NOW, THEREFORE, in consideration of the premises and the mutual agreements herein contained, the parties hereby agree to amend the Investment Agreement in the following manner:
ARTICLE I
DEFINITIONS
1.1 Defined Terms. All capitalized terms used and not defined herein shall have the meanings given to such terms in the Investment Agreement.
ARTICLE II
AMENDMENTS TO THE AGREEMENT
2.1 Board Nomination. Section 4.07(a) of the Investment Agreement is hereby restated to read as follows:
“The Company agrees to appoint to the Board of Directors as the initial Purchaser Designee effective as of the Closing an individual selected in accordance with Section 4.07(c) by taking all necessary action to increase the size of the Board of Directors unless there otherwise is a vacancy in the Board of Directors and in either event filling the vacancy thereby created with such individual. The Company agrees that, subject to Section 4.07(c), the Purchaser shall have the right to nominate at each meeting or action by written consent at which individuals will be elected members of the Board of Directors one nominee of the Purchaser (for the avoidance of doubt, the Purchaser shall have a right to nominate a member to the Board of Directors if the
Silver Lake Group collectively Beneficially Owns a number of shares of Company Common Stock equal to or greater than the Minimum Ownership Threshold (as defined below) at such point in time).
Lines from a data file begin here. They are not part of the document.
Relaxed structures: Pnnm Pd2B(010) on P63/mmc Ru(10-10)

5 cells of Pd2B(010) on 6 of Ru(10-10), with [10-1] along [1-210]; the film is strained by −1.6% and −4.7% in the plane and +4.8% along its normal. The learned potential PET-MAD placed the film on the substrate, for up to three pairs of terminations. DFT then relaxed up to 6 Å on each side of the interface, with the rest of the substrate held and the rest of the film rigid, and the same atoms of each slab alone.

The interface (25 B, 50 Pd and 60 Ru atoms), relaxed in r2SCAN+rVV10:
135
Lattice="-5.3983 0 0 -2.6992 -12.8008 0 0 0 38.4" pbc="T T F"
Ru -5.397 -9.605 7.362
Ru -2.698 -9.605 7.362
Ru -5.397 -5.338 7.362
Ru -2.698 -5.338 7.362
Ru -5.397 -1.071 7.362
Ru -2.698 -1.071 7.362
Ru -6.746 -11.738 8.024
Ru -4.047 -11.738 8.024
Ru -6.746 -7.471 8.024
Ru -4.047 -7.471 8.024
Ru -4.047 -3.204 8.024
Ru -1.348 -3.204 8.024
Ru -6.749 -9.602 9.547
Ru -4.05 -9.602 9.547
Ru -4.05 -5.335 9.547
Ru -1.35 -5.335 9.547
Ru -4.05 -1.068 9.547
Ru -1.35 -1.068 9.547
Ru -5.399 -11.736 10.317
Ru -2.699 -11.736 10.317
Ru -5.399 -7.469 10.317
Ru -2.699 -7.469 10.317
Ru -5.399 -3.202 10.317
Ru -2.699 -3.202 10.317
Ru -5.399 -9.601 11.901
Ru -2.7 -9.601 11.901
Ru -5.399 -5.334 11.901
Ru -2.7 -5.334 11.901
Ru -5.399 -1.067 11.901
Ru -2.7 -1.067 11.901
Ru -6.747 -11.739 12.681
Ru -4.048 -11.737 12.657
Ru -6.755 -7.475 12.664
Ru -4.051 -7.475 12.674
Ru -4.048 -3.203 12.662
Ru -1.357 -3.205 12.688
Ru -4.043 -9.61 14.247
Ru -4.07 -5.346 14.236
Ru -1.368 -5.349 14.249
Ru -1.335 -1.074 14.247
Ru -6.743 -9.607 14.269
Ru -4.039 -1.082 14.259
Ru -5.363 -11.736 14.991
Ru -2.695 -11.735 14.999
Ru -5.422 -7.473 14.994
Ru -2.698 -7.47 14.99
Ru -5.397 -3.218 14.989
Ru -2.698 -3.22 15.001
Ru -2.696 -9.608 16.536
Ru -5.393 -5.328 16.503
Ru -5.417 -1.121 16.509
Ru -2.658 -1.1 16.501
Ru -5.394 -9.612 16.559
Ru -2.756 -5.322 16.564
Ru -6.728 -11.74 17.2
Ru -4.102 -7.482 17.212
Ru -1.376 -3.341 17.276
Ru -4.036 -11.761 17.449
Ru -6.765 -7.405 17.409
Ru -4.055 -3.121 17.468
B -5.104 -0.054 18.53
B -2.167 -5.878 18.687
B -5.276 -8.234 18.85
Pd -6.751 -9.83 18.95
Pd -4.245 -5.408 18.953
Pd -0.601 -1.79 19.082
Pd -2.944 -0.48 19.073
B -5.102 -11.211 19.215
Pd -3.108 -7.87 19.48
B -4.379 -3.336 19.517
Pd -2.308 -3.947 20.029
Pd -3.201 -11.796 20.204
Pd -6.193 -6.752 20.236
Pd -4.806 -9.428 20.688
Pd -4.226 -1.735 20.939
Pd -5.915 -11.836 21.381
Pd -5.258 -4.19 21.35
Pd -2.031 -9.314 21.579
Pd -1.482 -1.567 21.587
Pd -3.579 -6.577 21.683
B -1.691 -3.542 22.095
B -7.733 -11.249 22.155
B -5.484 -6.089 22.185
B -3.776 -8.554 22.308
B -3.175 -0.858 22.452
Pd -4.011 -10.543 23.149
Pd -5.606 -7.951 23.133
Pd -1.736 -5.349 23.166
Pd -3.353 -2.887 23.225
Pd -5.031 -0.244 23.193
Pd -6.666 -10.524 24.097
Pd -4.497 -5.409 24.134
Pd -0.664 -2.827 24.055
Pd -2.895 -7.967 24.169
Pd -2.358 -0.295 24.247
B -4.882 -11.189 24.983
B -6.501 -8.629 24.983
B -2.723 -6.069 24.983
B -4.342 -3.509 24.983
B -0.563 -0.948 24.983
Pd -3.103 -11.845 25.831
Pd -4.723 -9.284 25.831
Pd -6.342 -6.724 25.831
Pd -2.563 -4.164 25.831
Pd -4.183 -1.604 25.831
Pd -5.8 -11.848 26.82
Pd -2.021 -9.288 26.82
Pd -3.641 -6.728 26.82
Pd -5.26 -4.168 26.82
Pd -1.482 -1.608 26.82
B -7.576 -11.188 27.669
B -3.797 -8.628 27.669
B -5.416 -6.068 27.669
B -1.637 -3.508 27.669
B -3.257 -0.948 27.669
Pd -3.975 -10.545 28.47
Pd -5.595 -7.984 28.47
Pd -1.816 -5.424 28.47
Pd -3.435 -2.864 28.47
Pd -5.055 -0.304 28.47
Pd -6.679 -10.545 29.539
Pd -2.9 -7.985 29.539
Pd -4.52 -5.425 29.539
Pd -0.741 -2.864 29.539
Pd -2.36 -0.304 29.539
B -4.891 -11.2 30.36
B -6.51 -8.64 30.36
B -2.731 -6.08 30.36
B -4.351 -3.52 30.36
B -0.572 -0.96 30.36
Pd -3.11 -11.862 31.044
Pd -4.729 -9.302 31.044
Pd -6.348 -6.741 31.044
Pd -2.57 -4.181 31.044
Pd -4.189 -1.621 31.044

The strained slab of Pnnm Pd2B(010) alone (25 B and 50 Pd atoms), relaxed in r2SCAN+rVV10:
75
Lattice="-5.3983 0 0 -2.6992 -12.8008 0 0 0 25.6" pbc="T T F"
Pd -6.653 -10.59 6.78
Pd -2.876 -8.03 6.782
Pd -4.494 -5.47 6.781
Pd -0.714 -2.909 6.78
Pd -2.336 -0.35 6.782
B -4.853 -11.239 7.441
B -6.471 -8.678 7.44
B -2.692 -6.118 7.439
B -4.311 -3.558 7.44
B -0.533 -0.997 7.439
Pd -3.08 -11.901 8.269
Pd -4.701 -9.341 8.271
Pd -6.319 -6.781 8.269
Pd -2.54 -4.22 8.269
Pd -4.162 -1.66 8.271
Pd -5.79 -11.897 9.296
Pd -2.011 -9.338 9.295
Pd -3.63 -6.777 9.296
Pd -5.249 -4.217 9.295
Pd -1.472 -1.657 9.294
B -7.572 -11.242 10.131
B -3.792 -8.681 10.131
B -5.411 -6.121 10.131
B -1.632 -3.561 10.13
B -3.252 -1.001 10.132
Pd -3.954 -10.585 10.962
Pd -5.574 -8.025 10.961
Pd -1.794 -5.465 10.962
Pd -3.413 -2.905 10.962
Pd -5.034 -0.345 10.961
Pd -6.651 -10.583 11.954
Pd -2.873 -8.023 11.955
Pd -4.492 -5.462 11.954
Pd -0.713 -2.902 11.954
Pd -2.333 -0.342 11.955
B -4.871 -11.241 12.795
B -6.49 -8.681 12.795
B -2.712 -6.121 12.795
B -4.331 -3.561 12.795
B -0.552 -1.001 12.795
Pd -3.092 -11.897 13.643
Pd -4.712 -9.337 13.643
Pd -6.331 -6.777 13.643
Pd -2.552 -4.217 13.643
Pd -4.172 -1.656 13.643
Pd -5.789 -11.901 14.632
Pd -2.01 -9.34 14.632
Pd -3.63 -6.78 14.632
Pd -5.249 -4.22 14.632
Pd -1.471 -1.66 14.632
B -7.565 -11.241 15.481
B -3.786 -8.68 15.481
B -5.405 -6.12 15.481
B -1.627 -3.56 15.481
B -3.246 -1 15.481
Pd -3.964 -10.597 16.281
Pd -5.584 -8.037 16.281
Pd -1.805 -5.477 16.281
Pd -3.424 -2.917 16.281
Pd -5.044 -0.356 16.281
Pd -6.668 -10.597 17.35
Pd -2.889 -8.037 17.35
Pd -4.509 -5.477 17.35
Pd -0.73 -2.917 17.35
Pd -2.349 -0.357 17.35
B -4.88 -11.253 18.171
B -6.499 -8.693 18.171
B -2.72 -6.132 18.171
B -4.34 -3.572 18.171
B -0.561 -1.012 18.171
Pd -3.099 -11.914 18.855
Pd -4.718 -9.354 18.855
Pd -6.338 -6.794 18.855
Pd -2.559 -4.234 18.855
Pd -4.178 -1.673 18.855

Notwithstanding the foregoing, the Purchaser shall not have a right to nominate any member to the Board of Directors during any such time as the Silver Lake Group collectively Beneficially Owns less than 4% of the number of shares of Company Common Stock then outstanding assuming issuance upon conversion of the Notes Beneficially Owned by the Silver Lake Group of the shares of Company Common Stock Beneficially Owned by the Silver Lake Group (the “Minimum Ownership Threshold”) until such time as the Silver Lake Group collectively Beneficially Owns a number of shares of Company Common Stock that equals or exceeds the Minimum Ownership Threshold (provided, that as of such time the Purchaser has not irrevocably waived in a writing delivered to the Company all of its board nomination rights pursuant to this Agreement). For the avoidance of doubt, the Purchaser’s rights under this Section 4.07(a) may become effective and/or lose effect from time to time and any number of times.”
ARTICLE III
MISCELLANEOUS
3.1 Counterparts. This Amendment may be executed in one or more counterparts, each of which shall be deemed to constitute an original, but all of which together shall constitute one and the same document. Signatures to this Amendment transmitted by facsimile transmission, by electronic mail in “portable document format” (“.pdf”) form, or by any other electronic means intended to preserve the original graphic and pictorial appearance of a document will have the same effect as physical delivery of the paper document bearing the original signature.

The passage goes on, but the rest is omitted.